Excuse me, dahrlings, but...

A Whale Willy?

“WHALE PENIS!” squealed the 2 Open Jaw ninnies during a celebratory Christmas pictionary game. (Yes. This is what we do as an extra special treat here at the Jaw, dahrlings. The imagination boggles at what festive diversions they engage in at home.)

Anyhoo, someone drew a whale with a rather large shaft - which, I’m assured, they tend to have. And contrary to the geniuses’ delighted ‘whale penis!’ shrieks, the answer to the pictorial is Moby Dick. (It’s really a wonder they manage to get their big lady panties on in the morning.)

Now, Pumpkins, I bet you are thinking that this embarrassment of bitches brings to mind the Icelandic Phallological Museum.

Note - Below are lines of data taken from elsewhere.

Relaxed surfaces of Sc3SiSe2 (Immm)

Miller indices refer to the conventional cell with roughly a = 3.9 Å, b = 5.4 Å, c = 11.7 Å. A slab's termination, or an adsorbate's site, needn't be the most stable one. Unless it was free, the lattice is the bulk crystal's, which may come from another functional.

A (010) slab (9 Sc, 6 Se and 3 Si atoms), relaxed in RPBE:
18
Lattice="3.91 0 0 0 11.8535 0 0 0 20.3969" pbc="T T F"
Se 1.955 1.973 7.279
Se 1.955 9.88 7.279
Si 1.955 5.927 7.381
Sc 0 0 7.643
Sc 0 4.072 7.56
Sc 0 7.781 7.56
Si 0 0 10.198
Sc 1.955 1.835 10.198
Se 0 3.899 10.198
Sc 1.955 5.927 10.198
Se 0 7.955 10.198
Sc 1.955 10.018 10.198
Sc 0 0 12.754
Sc 0 4.072 12.836
Sc 0 7.781 12.836
Si 1.955 5.927 13.016
Se 1.955 1.973 13.118
Se 1.955 9.88 13.118

A (010) slab with N added as an adsorbate (1 N, 18 Sc, 12 Se and 6 Si atoms), relaxed in RPBE with the first 24 atoms held:
37
Lattice="7.82 0 0 0 11.8535 0 0 0 20.3969" pbc="T T F"
Se 1.955 1.973 6.029
Se 5.865 1.973 6.029
Se 1.955 9.88 6.029
Se 5.865 9.88 6.029
Si 1.955 5.927 6.131
Si 5.865 5.927 6.131
Sc 0 4.072 6.31
Sc 3.91 4.072 6.31
Sc 0 7.781 6.31
Sc 3.91 7.781 6.31
Sc 0 0 6.393
Sc 3.91 0 6.393
Si 0 0 8.948
Si 3.91 0 8.948
Sc 1.955 1.835 8.948
Sc 5.865 1.835 8.948
Se 0 3.899 8.948
Se 3.91 3.899 8.948
Sc 1.955 5.927 8.948
Sc 5.865 5.927 8.948
Se 0 7.955 8.948
Se 3.91 7.955 8.948
Sc 1.955 10.018 8.948
Sc 5.865 10.018 8.948
Sc 0 -0.001 11.509
Sc 3.91 0 11.501
Sc 0 3.957 11.614
Sc 3.91 4.106 11.605
Sc 3.91 7.746 11.605
Sc 0 7.896 11.614
Si 1.888 5.926 11.829
Si 5.932 5.926 11.829
Se 1.97 1.954 11.882
Se 5.85 1.954 11.882
Se 1.97 9.899 11.882
Se 5.85 9.899 11.882
N 0 5.927 12.288

A (010) slab with N added as an adsorbate (1 N, 18 Sc, 12 Se and 6 Si atoms), relaxed in RPBE with the first 24 atoms held:
37
Lattice="7.82 0 0 0 11.8535 0 0 0 20.3969" pbc="T T F"
Se 1.955 1.973 6.029
Se 5.865 1.973 6.029
Se 1.955 9.88 6.029
Se 5.865 9.88 6.029
Si 1.955 5.927 6.131
Si 5.865 5.927 6.131
Sc 0 4.072 6.31
Sc 3.91 4.072 6.31
Sc 0 7.781 6.31
Sc 3.91 7.781 6.31
Sc 0 0 6.393
Sc 3.91 0 6.393
Si 0 0 8.948
Si 3.91 0 8.948
Sc 1.955 1.835 8.948
Sc 5.865 1.835 8.948
Se 0 3.899 8.948
Se 3.91 3.899 8.948
Sc 1.955 5.927 8.948
Sc 5.865 5.927 8.948
Se 0 7.955 8.948
Se 3.91 7.955 8.948
Sc 1.955 10.018 8.948
Sc 5.865 10.018 8.948
Sc 0.002 0 11.508
Sc 3.904 0 11.512
Sc 3.951 3.938 11.572
Si 5.66 5.927 11.631
Sc 3.951 7.915 11.572
Sc 0.003 4.228 11.731
Sc 0.003 7.625 11.731
Si 2.153 5.927 11.825
Se 5.878 1.945 11.886
Se 1.939 1.961 11.876
Se 1.939 9.892 11.876
Se 5.878 9.908 11.886
N 0.552 5.927 12.659

A (103) slab with N added as an adsorbate (1 N, 9 Sc, 6 Se and 3 Si atoms), relaxed in RPBE with the first 12 atoms held:
19
Lattice="5.4969 0 0 -2.7485 8.3381 0 0 0 20.6542" pbc="T T F"
Se 2.748 0.03 6.154
Si 0 2.861 6.173
Se 2.748 5.642 6.222
Sc 2.748 2.842 6.424
Sc 0 0.169 6.484
Sc 0 5.498 6.453
Sc 0 2.756 9.002
Si 0 0.087 9.077
Sc 2.748 0.087 9.077
Se 2.748 2.902 9.075
Se 0 5.611 9.079
Sc 2.748 5.756 9.152
Sc -0.018 0.134 11.661
Se 0.17 2.823 11.794
Se 2.725 0.182 11.93
Sc 2.914 3.184 11.877
Sc -0.325 5.638 11.903
Si 2.49 5.838 12.023
N 3.611 4.751 12.886

A (103) slab (9 Sc, 6 Se and 3 Si atoms), relaxed in RPBE with the first 12 atoms held:
18
Lattice="5.4969 0 0 -2.7485 8.3381 0 0 0 20.6542" pbc="T T F"
Se 2.748 0.03 6.154
Si 0 2.861 6.173
Se 2.748 5.642 6.222
Sc 2.748 2.842 6.424
Sc 0 0.169 6.484
Sc 0 5.498 6.453
Sc 0 2.756 9.002
Si 0 0.087 9.077
Sc 2.748 0.087 9.077
Se 2.748 2.902 9.075
Se 0 5.611 9.079
Sc 2.748 5.756 9.152
Sc 0.006 0.008 11.669
Sc 2.754 3.017 11.702
Sc 0.008 5.672 11.727
Se 0.005 2.874 11.935
Se 2.755 0.146 11.996
Si 2.754 5.655 11.973
Relaxed crystal structures

Sr3Ta2O7 (I4/mmm), relaxed in r2SCAN:
{"group": "I4/mmm", "cell": {"a": 4.017, "c": 20.736}, "sites": [["Sr", "2a", 0, 0, 0], ["Sr", "4e", 0, 0, 0.1864], ["Ta", "4e", 0, 0, 0.4025], ["O", "2b", 0, 0, 0.5], ["O", "4e", 0, 0, 0.303], ["O", "8g", 0, 0.5, 0.0969]]}

BaTaO3 (P63/mmc), relaxed in r2SCAN:
{"group": "P6_3/mmc", "cell": {"a": 5.981, "c": 9.391}, "sites": [["Ba", "2a", 0, 0, 0], ["Ba", "2c", "1/3", "2/3", 0.25], ["Ta", "4f", "1/3", "2/3", 0.6173], ["O", "6g", 0.5, 0, 0], ["O", "6h", 0.826, 0.652, 0.25]]}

Indeed. The venerable institution proudly proclaims to contain a collection of 280 penises and penile parts – many of which had at one time belonged to whales. Bad enough to showcase pickled penises (unless it’s your philandering ex’s), but penis parts, Pumpkins? Something to ponder when selling clients on a dip in Iceland’s hot pits.

Hopefully those madcap Icelanders won’t decide to put splayed pudenda on display any time soon. One has to draw the bottom line somewhere, dahrlings.